Christopher Dorian Britt, Jeremy Springer McKenzie, Savannah, for Appellee.
Willie and Kristy Harris, individually and on behalf of their minor daughter, Riley Harris, sued The Mayor and Aldermen of the City of Garden City, Georgia (the "City") seeking to recover damages arising from injuries Riley suffered when, while attending a youth football game at a stadium owned and operated by the City, she fell through the bleachers. The City moved for summary judgment on the grounds, inter alia, that it was immune from liability under the Recreational Property Act, OCGA § 51–3–20 et seq. (the "RPA"), because the stadium was available to the public for recreational purposes. The trial court denied the City's motion, finding that, because the stadium was not open to the general public at no charge, the RPA did not protect the City from liability. This Court granted the City's application for leave to file an interlocutory appeal. For the reasons set forth below, we agree with the trial court and affirm.

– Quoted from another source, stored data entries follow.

First-principles data

According to transition-state theory on ωB97M-V//r2SCAN+rVV10, the reaction O-H* + SnCl4 → O-SnCl3* + HCl on SiO2 (amorphous, dried, strained exposed Si, 1.4 free OH/nm²) (surface cell area 1.45 nm², p = 10 Pa) (remark: r2SCAN+rVV10 missed its lab check on sticking probabilities; one patch of a glass that a learned potential made; the slab has a lower form; with estimated vibrations) has a log10 of net reaction events per site per second at 150 °C, disregarding competing reactions of -4.0, a log10 of net reaction events per site per second at 250 °C, disregarding competing reactions of -3.2, a log10 of net reaction events per site per second at 350 °C, disregarding competing reactions of -2.7 and a log10 of net reaction events per site per second at 450 °C, disregarding competing reactions of -2.2.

Computed values

- Rh2Ge (Fm-3m): DFT-r2SCAN average volume per atom 15.4 Å3/atom [experiment: Rh2Ge (Pnma): volume = 13.73 Å³/atom (diffraction)]
- Na2BiNbO6 (R3): DFT-r2SCAN average volume per atom 12.4 Å3/atom
- HgBeF4 (I41/amd): DFT-r2SCAN average volume per atom 12.6 Å3/atom
- Hf3Ta6Ge2C7 (P3m1): r2SCAN+rVV10 average volume per atom 13.0 Å3/atom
DFT results

Pb₄Sn₃Se₂Te₅ (space group Cm, #8), neutral V_Sn (site 3 of 3), 42-atom cell, from the pure elements by PBEsol (remark: doubtful) → ΔEf 1.2 eV
Mg₃ZnSn₂O₈ (space group Imm2, #44), neutral V_O (next to 2 Mg, 1 Sn and 1 Zn), 28-atom cell, from the pure elements by PBEsol → ΔEf 4.5 eV
Fe₄NiAl₅(110) (space group P4/mmm, #123), 4.0 Å film by HSE06 → magnetization M 1.1 μ_B/atom
AuSn₅P₄(100) (space group I4/mmm, #139), 7.8 Å film by HSE06 (remark: doubtful) → average DOS within approximately ±0.2 eV of the Fermi level 0.308 states/eV per atom
ZrTeS₄ (space group P2/m, #10), two-dimensional (2D) nanosheet, 2 layers by r2SCAN+D3(BJ) (remark: doubtful) → harmonic average of the effective mass of holes over crystal directions 0.181 m_e
LaHg₂Zn (space group Fm3̄m, #225) by r2SCAN → average DOS within approximately ±0.4 eV of the Fermi level 0.399 states/eV per atom
Sc₃TaNb₂C₆ (space group C2/m, #12) by r2SCAN → a 5.541 angstrom, b lattice parameter 9.597 angstrom, c-axis lattice parameter 5.615 angstrom
In₂AlAs₃ (space group P6₃mc, #186), neutral Inᵢ, 36-atom cell, from the pure elements by r2SCAN+D3(BJ) (remark: doubtful) → ΔEf 3.0 eV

First-principles data

Within DFT (PBEsol), Ga2AlAs3 (Imm2) (+4.5% biaxial (001) strain at constant perpendicular cell length) (remark: doubtful: the gap is so narrow that the bands may be crossed or inverted) is found to have a computed direct band gap of 0.094 eV.

MnFe4Pt2Ni3 (Pm) was studied in vdW-DF-cx, where its magnetic moment equals 1.7 Bohr magnetons per atom.

ordered Sn0.2Si0.8C (P3m1) was studied in GW (G0W0 from PBE), where its computed bandgap energy equals 1.7 eV.

brucite-type H2CoO2 ((0001)-plane biaxial strain: -0.5%) was studied in r2SCAN+rVV10, where its degree of spin polarisation around E_F equals -100 %, its largest on-site spin moment equals 2.705 μB, its strain-induced change in total energy equals 0.161 meV atom⁻¹ and its mean in-plane stress σ_∥ (positive = tensile) equals -0.900 GPa.

Within CHGNet 0.3.0+D3(BJ) (machine-learned potential), In2O3 (Pbcn) (-2.4% uniaxial strain along [001]) is found to have a strain-induced change in total energy of 2.945 meV atom⁻¹ and a uniaxial tensile stress (negative in compression) of -3.087 GPa.

Within DFT (PBEsol), LaAg2 (P6/mmm) is found to have a crystallographic density D_x of 8.385 g/cm3, a mean nearest-neighbour (NN) spacing of 2.930 Å, a lattice parameter a of 4.772 Å, a lattice parameter c of 3.561 Å and an average distance from the Ag site to its 3 nearest neighbors of 2.755 Å.

Ca2Si (Fm-3m) was studied in BLYP+D3(BJ), where its K_0 equals 42 GPa.

AuGaO2 (R3m) was studied in rev-vdW-DF2, where its average electron speed at the Fermi level equals 1.291 10⁵ m/s.

Within DFT (PBEsol), Pt2AgCu3 (Pm) is found to have an average distance from the Pt site to its 12 nearest neighbors of 2.699 Å.

As measured, CdSe (P63mc) has a shear modulus of 15.3 GPa, a Young's modulus of 42 GPa, a C11 of 74.1 GPa (hexagonal, single crystal, 298 K), a C12 of 45.16 GPa (hexagonal, single crystal, 298 K), a C13 of 39.3 GPa (at room temperature, on a single crystal) and a C33 of 84.51 GPa (single crystal, 300 K). Within MACE-MPA-0+D3(BJ) (machine-learned potential), wurtzite CdSe is found to have a polycrystalline shear modulus in the Voigt-Reuss-Hill approximation of 11.58 GPa, a modulus of elasticity (Hill average) of 31.96 GPa, a C11 of 59.68 GPa, a C12 of 39.04 GPa, a C13 of 31.31 GPa and a C33 of 75.14 GPa.

Within GFN1-xTB (tight binding), SiGe (Cc) (-2% biaxial strain in the (010) plane) is found to have a mean atomic volume of 23 Å3/atom.

Within SevenNet-0 (machine-learned potential), KLaTi2O6 (Fm-3m) (remark: doubtful: the cells may differ in a second way, such as a distortion that only some of them made, so their differences needn't come from the stated change) is found to have a total-energy difference E − E(ordered Amm2) of 54.55 meV atom⁻¹.

Tb11Cr4In9 (Cmmm) was studied in DFT (PBE), where its formation energy per atom equals -0.2 eV/atom.

Within PET-OMAD-S (machine-learned potential), Au3NbSe4 (P-43m) is found to have a K_0 of 36 GPa.

Ti3GeO8 (P3m1) ((11-20)-plane biaxial strain: +2%) was studied in optB88-vdW, where its strain-induced change in total energy equals 5.603 meV atom⁻¹ and its mean in-plane stress σ_∥ (positive = tensile) equals 1.992 GPa.

Within DFT (r2SCAN), Bi2FeAlO6 (R3) (remark: doubtful: it includes the strain energy of another functional's geometry) is found to have a formation energy per atom of -1.9 eV/atom.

First-principles data

PBE predicts that BaAg2SnS4 [I222] (+2.25% shear strain between [100] and [010]) has a hole mass (harmonic mean over directions) of 0.458 m_e, an energy relative to the unstrained cell of 0.610 meV/atom and a shear stress of 0.329 GPa.
PBEsol predicts that ScSbO4 [I4_1/amd] (on the lattice of ScPO4) has a mean distance to the nearest neighbour of 1.816 Å and a mean distance from the Sb site to its 4 nearest neighbours of 1.789 Å.
PBE predicts that Ga2AsBi [P-4m2] (on the lattice of Ga2AsSb) has a mean distance to the nearest neighbour of 2.553 Å and a mean distance from the Bi site to its 4 nearest neighbours of 2.684 Å.
In experiments on unstrained LaCl3 (hexagonal, P63/m), the static permittivity is 8.02 (single crystal, in the basal plane, 82 K, IR reststrahlen reflection fit). PBE gives hexagonal lanthanum(III) chloride (-0.8% biaxial strain in the (0001) plane) a static dielectric constant of 10.1.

On appeal from the grant of summary judgment, we construe the evidence most favorably towards the nonmoving party, who is given the benefit of all reasonable doubts and possible inferences. The party opposing summary judgment is not required to produce evidence demanding judgment for it, but is only required to present evidence that raises a genuine issue of material fact. Our review of the grant or denial of a motion for summary judgment is de novo.
(Citation and punctuation omitted.) Nguyen v. Southwestern Emergency Physicians, P.C. , 298 Ga. 75, 82 (3), 779 S.E.2d 334 (2015).
So viewed, the record shows that on November 10, 2012, the Harris family, including Willie and Kristy Harris and their daughter, Riley, attended a youth football game at the Garden City Stadium, a facility owned and maintained by the City. The only entrance to the stadium, which was surrounded by a gate on which was placed a "no trespassing sign," was through a gate adjacent to the ticket booth. Spectators over the age of six were charged an admission fee in the amount of $2 for an adult and $1 for a student. The Harrises paid the fee for themselves and one of their older children. As Riley and her sister were then six years old, they were admitted without charge.
During the game, Riley and her siblings left their seats on the upper section of the stadium's bleachers to visit the concession stand. Riley bought a pickle and walked back toward her seat. As she was walking across the bleachers, she slipped and fell between the bench seats and to ground below, suffering injury.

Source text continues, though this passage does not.